What I really want is for process(array) to be fast and not do any computation, but for the computation of the global array to happen at most once when the resulting dask array (or an array depending on it) is computed.

Does anyone see a way to achieve this?

For background, this is for the astropy reproject package, and the internal C functions are similar to (but not exactly the same as) map_coordinates, in that each chunk of the output array might be some arbitrary combination of points sampled from anywhere in the input array, which is why the internal C functions need access to the whole input array.

Hi @astrofrog, welcome to Dask community!

Thanks a lot for this really detailed problem, this helps a lot!

I think there is not a lot of change to do to achieve what you really want.

Your code is currently building two different Dask graphs, and the one making the global_array is just sent to every worker without being computed. Each workers have no way to connect its result with others.

You just need to make the global Dask graph aware of its dependency to the global_array construction graph.

I just modify your code as below:

def c_function(a, garray):
    return a + garray.mean()

def process(array, garray):
    def do_computation(a, garray, block_info=None):
        return c_function(a, garray)
    
    return da.map_blocks(do_computation, array, garray)

dask_result = process(array, global_array)

This way, Dask scheduler knows each block needs the same input, which can be verified by visualizing the Dask graph:

Let me know if it solved your problem or if I missed anything.

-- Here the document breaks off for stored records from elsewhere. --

Calculated properties

r2SCAN+U gives Mg2MnO4 (#65) a mean Bader basin volume (Mg) of 4.6 Å³, a mean Bader basin volume (Mn) of 6.6 Å³ and a mean Bader basin volume (O) of 14.1 Å³.
r²SCAN predicts that Pd3Ag2Sn (#65) has a mean Bader basin volume (Pd) of 17.0 Å³, a mean Bader basin volume (Ag) of 16.0 Å³ and a mean Bader basin volume (Sn) of 16.2 Å³.
r²SCAN predicts that Ca6Co(CN2)2N3 (P21212) has a mean Bader basin volume (Ca) of 12.8 Å³, a mean Bader basin volume (Co) of 20.6 Å³, a mean Bader basin volume (C) of 6.0 Å³ and a mean Bader basin volume (N) of 17.8 Å³.
r²SCAN gives Pb3Si2B6O16 (P-1) a mean Bader basin volume (Pb) of 20.6 Å³, a mean Bader basin volume (Si) of 2.7 Å³, a mean Bader basin volume (B) of 1.3 Å³ and a mean Bader basin volume (O) of 13.7 Å³.
r²SCAN predicts that GdBiF6 (Amm2) has a mean Bader basin volume (Gd) of 13.7 Å³, a mean Bader basin volume (Bi) of 15.3 Å³ and a mean Bader basin volume (F) of 12.5 Å³.
r²SCAN gives NbCrMnAl (F-43m) a mean Bader basin volume (Nb) of 15.3 Å³, a mean Bader basin volume (Cr) of 14.1 Å³, a mean Bader basin volume (Mn) of 15.9 Å³ and a mean Bader basin volume (Al) of 10.3 Å³.
r2SCAN+rVV10 predicts that C9H10NO9Sm (P-1) has a mean Bader basin volume (N) of 13.4 Å³, a mean Bader basin volume (H) of 4.1 Å³, a mean Bader basin volume (Sm) of 14.7 Å³, a mean Bader basin volume (C) of 7.9 Å³ and a mean Bader basin volume (O) of 16.4 Å³.
r2SCAN+rVV10 predicts that BaAu2GeSe2S2 (#5) has a mean Bader basin volume (Ba) of 28.2 Å³, a mean Bader basin volume (Au) of 26.5 Å³, a mean Bader basin volume (Ge) of 14.0 Å³, a mean Bader basin volume (Se) of 30.1 Å³ and a mean Bader basin volume (S) of 26.5 Å³.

| Crystal | Space group | Case | Theory | Remark | Result | experiment |
|---|---|---|---|---|---|---|
| Ca2PdCuP2 | P-6m2 | - | r2SCAN | - | unit cell dimension a 4.035 Å; unit-cell edge length c 8.173 Å | - |
| SrAuSbSe$_{3}$ | P2$_{1}$/m | sodium incorporated on the strontium sublattice, 1 in 4 | r2SCAN | - | unit cell dimension a 8.230 Å; lattice constant b 4.045 Å; unit-cell edge length c 10.01 Å; average nearest-neighbor distance at the 9-coordinate dopant site 3.259 Å; relative change in volume per atom 0.283 % | - |
| SrSn$_{5}$Te$_{6}$ (strontium tin telluride) | C2/m | gallium incorporated on the tin sublattice (site 3 of 3), 1 in 15 | r2SCAN | doubtful: the cells may differ in a second way, such as a distortion that only some of them made, so their differences needn't come from the stated change | unit cell dimension a 7.942 Å; lattice constant b 13.56 Å; unit-cell edge length c 7.887 Å; relative change in volume per atom -0.661 % | - |
| Heusler Rh$_{2}$CuSn | Fm-3m | - | r2SCAN | - | unit cell dimension a 6.154 Å | a = 6.146 Å (L21 Heusler, powder, 298 K) |
| Ga$_{4}$PAs$_{3}$ | Pm | - | PBEsol | - | unit cell dimension a 6.861 Å; lattice constant b 3.963 Å; unit-cell edge length c 13.14 Å | - |
| CsNaCuP (cesium sodium copper phosphide) | P2$_{1}$/m | silicon incorporated on the phosphorus sublattice, 1 in 8 | r2SCAN | - | unit cell dimension a 6.552 Å; lattice constant b 5.306 Å; unit-cell edge length c 6.726 Å; average nearest-neighbor distance at the 2-coordinate dopant site 2.274 Å; relative change in volume per atom 1.357 % | - |
| Zr3Nb2Ge3 | P63/mcm | - | r2SCAN | - | unit cell dimension a 7.943 Å; unit-cell edge length c 5.448 Å | - |
| CuAu-ordered CuInS$_{2}$ | - | silicon incorporated on the sulfur sublattice, 1 in 16 | r2SCAN | - | unit cell dimension a 3.931 Å; unit-cell edge length c 5.538 Å; average nearest-neighbor distance at the 4-coordinate dopant site 2.440 Å; relative change in volume per atom 0.814 % | - |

At the DFT (r2SCAN) level, a (010)-oriented surface of Mg$_5$Rh$_6$Te [#65] (13.1 Å film) shows a calculated band gap of 0.00 eV. At the HSEsol level, a sheet of Ta$_2$CrS$_6$ [#12] (2 layers) shows a calculated band gap of 0.00 eV. At the hybrid DFT (HSE06) level, a (10$\bar{1}$0)-oriented surface of CaAu$_2$AgZn$_2$ [#164] (7.7 Å film) shows a calculated band gap of 0.00 eV. At the DFT (PBEsol) level, Ca$_3$MgLa$_2$Pt$_4$ [#21] shows a calculated band gap of 0.00 eV. At the DFT (LDA) level, Sc4ZrRu5 [P4/mmm] shows a calculated band gap of 0.00 eV. At the HISS+SOC level, the (11-20) surface of LaIrAl2 [R3m] (10.9 Å film) shows a calculated band gap of 0.00 eV. According to hybrid DFT (HSE06), Hg$_2$Mg$_3$STe$_4$ [#8] has a calculated band gap of 0.44 eV. According to HSE12s, a (010) film of La$_5$FeAg$_2$ (about 12 Å thick (on the ordered crystal's own axes), with Ce for the outermost La) has a calculated band gap of 0.00 eV.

Thanks @guillaumeeb, that indeed solves my issue!

1 Like

@guillaumeeb I have run into an issue with the approach you have suggested - in the case where by chance global_array and array have the same shape and chunk size, da.map_blocks will pass only a chunk of the global array to each do_computation call. Is there a way to prevent this from happening?

Yes, absolutely. The solution is working because in the example you return a Numpy Array. I see two potential solutions:

  • Continue to use a delayed function call, and convert your Dask Array result using compute instead of returning it directly inside this function.
  • Rechunk the dask array so that it has only one chunk.

This work only if your result fit inside a Worker memory!

Ok that makes sense, thanks! I am running into another issue related to the scheduler when using this approach - I am trying to use the ‘processes’ scheduler and limit the number of processes, which normally works fine but not here. If I take the complete example and now make it so that the ‘C function’ raises an error:

import numpy as np
import dask.array as da
from dask import delayed

@delayed(pure=True)
def make_global_array():
    print('Making global array')
    return np.random.random((2048, 2048))

global_array = make_global_array()

array = da.random.random((1024, 1024), chunks=(256, 256))

def c_function(a, garray):
    raise ValueError()

def process(array, garray):
        
    def do_computation(a, garray, block_info=None):
        if a.ndim == 0 or block_info is None or block_info == []:
            return a
        print('processing chunk...')
        return c_function(a, garray)
    
    return da.map_blocks(do_computation, array, garray)

dask_result = process(array, global_array)

import dask
with dask.config.set(scheduler="processes", num_workers=2):
    dask_result.compute()

Then if I set num_workers to 2 i see the message ‘processing chunk’ 12 times which means that it might be running 12 separate processes to do the computation before erroring. If I set num_workers to 1 I get the message 6 times, and if I set it to 4 I see the message 16 times. If I have 4 workers, I would have expected the message to be printed out at most four times? Or am I misunderstanding what is happening behind the scenes?

I’m not totally sure of what happens behind the scene, but my guess is that in multiprocessing mode, the Scheduler is sending several tasks to each workers before getting the result, so the workers is trying to process several chunks before the Scheduler gets back the Error and stops the computation. You can see that each chunk processed is different when looking into the block_info kwarg.